TO DO: In the entries that follow, find the line containing "orthorhombic Rh<sub>3</sub>Si<sub>2</sub>Y in"; from there, copy every line exactly through the line containing "According to DFT-PBEsol, ZnAl2O4".

INPUT RECORDS:
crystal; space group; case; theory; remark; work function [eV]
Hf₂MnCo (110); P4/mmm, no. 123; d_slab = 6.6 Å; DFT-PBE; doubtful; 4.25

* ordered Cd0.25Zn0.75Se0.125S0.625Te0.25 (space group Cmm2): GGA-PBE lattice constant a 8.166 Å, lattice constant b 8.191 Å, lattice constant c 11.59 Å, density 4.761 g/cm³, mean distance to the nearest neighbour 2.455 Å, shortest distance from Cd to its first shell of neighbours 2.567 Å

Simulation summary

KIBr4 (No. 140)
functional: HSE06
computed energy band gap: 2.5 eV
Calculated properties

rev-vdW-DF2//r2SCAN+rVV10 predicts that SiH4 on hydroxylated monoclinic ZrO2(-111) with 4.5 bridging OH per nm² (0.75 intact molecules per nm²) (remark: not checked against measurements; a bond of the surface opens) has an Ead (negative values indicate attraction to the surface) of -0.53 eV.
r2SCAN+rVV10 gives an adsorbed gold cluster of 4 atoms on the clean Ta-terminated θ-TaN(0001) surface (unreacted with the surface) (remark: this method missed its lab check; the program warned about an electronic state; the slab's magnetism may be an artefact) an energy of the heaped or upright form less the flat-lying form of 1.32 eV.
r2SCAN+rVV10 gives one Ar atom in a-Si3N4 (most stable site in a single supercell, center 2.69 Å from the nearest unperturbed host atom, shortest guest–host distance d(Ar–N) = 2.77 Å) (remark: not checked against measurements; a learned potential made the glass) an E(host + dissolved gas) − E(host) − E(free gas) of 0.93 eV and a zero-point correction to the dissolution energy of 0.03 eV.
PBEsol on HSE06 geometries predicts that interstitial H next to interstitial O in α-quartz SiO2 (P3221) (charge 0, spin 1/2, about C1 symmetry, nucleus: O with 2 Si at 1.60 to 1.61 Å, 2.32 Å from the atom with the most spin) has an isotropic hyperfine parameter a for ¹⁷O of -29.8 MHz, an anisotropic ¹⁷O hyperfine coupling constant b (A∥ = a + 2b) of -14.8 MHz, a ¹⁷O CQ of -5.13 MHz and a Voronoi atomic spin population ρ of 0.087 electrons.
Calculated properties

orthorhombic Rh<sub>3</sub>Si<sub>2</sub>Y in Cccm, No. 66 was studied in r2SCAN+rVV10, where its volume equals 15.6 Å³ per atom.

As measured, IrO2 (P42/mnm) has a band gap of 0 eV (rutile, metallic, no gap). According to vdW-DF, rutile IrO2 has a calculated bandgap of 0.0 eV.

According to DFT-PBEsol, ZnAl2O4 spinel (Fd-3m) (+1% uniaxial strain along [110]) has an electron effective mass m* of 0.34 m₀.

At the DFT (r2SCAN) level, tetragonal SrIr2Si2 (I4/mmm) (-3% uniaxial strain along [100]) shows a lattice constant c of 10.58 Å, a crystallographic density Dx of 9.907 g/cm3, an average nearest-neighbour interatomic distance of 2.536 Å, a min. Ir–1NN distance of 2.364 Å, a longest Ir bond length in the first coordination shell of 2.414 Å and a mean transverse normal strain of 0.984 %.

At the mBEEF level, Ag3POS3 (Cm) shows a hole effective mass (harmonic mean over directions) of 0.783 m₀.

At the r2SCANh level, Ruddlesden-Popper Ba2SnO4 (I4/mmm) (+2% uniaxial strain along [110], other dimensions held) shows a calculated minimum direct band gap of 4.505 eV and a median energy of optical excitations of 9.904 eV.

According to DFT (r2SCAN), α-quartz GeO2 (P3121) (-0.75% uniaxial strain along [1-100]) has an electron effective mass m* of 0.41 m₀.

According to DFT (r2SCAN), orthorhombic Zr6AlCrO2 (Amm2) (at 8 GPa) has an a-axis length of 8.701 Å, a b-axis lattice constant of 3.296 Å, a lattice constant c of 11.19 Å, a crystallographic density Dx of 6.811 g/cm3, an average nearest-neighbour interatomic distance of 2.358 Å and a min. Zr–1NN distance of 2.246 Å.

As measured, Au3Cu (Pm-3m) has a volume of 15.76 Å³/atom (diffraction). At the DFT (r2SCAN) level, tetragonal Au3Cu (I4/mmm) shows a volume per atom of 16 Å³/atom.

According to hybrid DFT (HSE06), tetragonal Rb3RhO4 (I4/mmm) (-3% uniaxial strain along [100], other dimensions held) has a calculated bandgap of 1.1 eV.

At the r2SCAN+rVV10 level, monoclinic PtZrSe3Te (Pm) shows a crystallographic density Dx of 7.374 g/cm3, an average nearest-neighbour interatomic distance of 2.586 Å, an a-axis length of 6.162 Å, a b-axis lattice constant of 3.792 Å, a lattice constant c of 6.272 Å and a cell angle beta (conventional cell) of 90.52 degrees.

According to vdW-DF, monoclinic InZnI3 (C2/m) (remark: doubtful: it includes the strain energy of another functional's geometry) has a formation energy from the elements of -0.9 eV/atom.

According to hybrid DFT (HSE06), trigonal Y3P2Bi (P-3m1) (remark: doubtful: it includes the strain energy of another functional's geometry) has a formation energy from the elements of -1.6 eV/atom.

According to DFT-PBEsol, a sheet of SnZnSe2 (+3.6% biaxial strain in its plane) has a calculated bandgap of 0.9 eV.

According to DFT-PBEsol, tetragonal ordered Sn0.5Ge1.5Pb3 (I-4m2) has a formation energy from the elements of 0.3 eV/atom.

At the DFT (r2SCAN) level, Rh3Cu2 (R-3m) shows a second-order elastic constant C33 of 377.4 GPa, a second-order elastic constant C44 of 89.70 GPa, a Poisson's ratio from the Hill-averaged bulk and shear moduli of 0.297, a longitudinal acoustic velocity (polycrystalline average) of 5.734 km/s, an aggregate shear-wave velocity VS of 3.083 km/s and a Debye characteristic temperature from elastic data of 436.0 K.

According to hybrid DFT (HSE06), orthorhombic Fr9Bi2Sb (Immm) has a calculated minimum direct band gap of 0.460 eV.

ANSWER TO THE PROBLEM:
orthorhombic Rh<sub>3</sub>Si<sub>2</sub>Y in Cccm, No. 66 was studied in r2SCAN+rVV10, where its volume equals 15.6 Å³ per atom.

As measured, IrO2 (P42/mnm) has a band gap of 0 eV (rutile, metallic, no gap). According to vdW-DF, rutile IrO2 has a calculated bandgap of 0.0 eV.

According to DFT-PBEsol, ZnAl2O4 spinel (Fd-3m) (+1% uniaxial strain along [110]) has an electron effective mass m* of 0.34 m₀.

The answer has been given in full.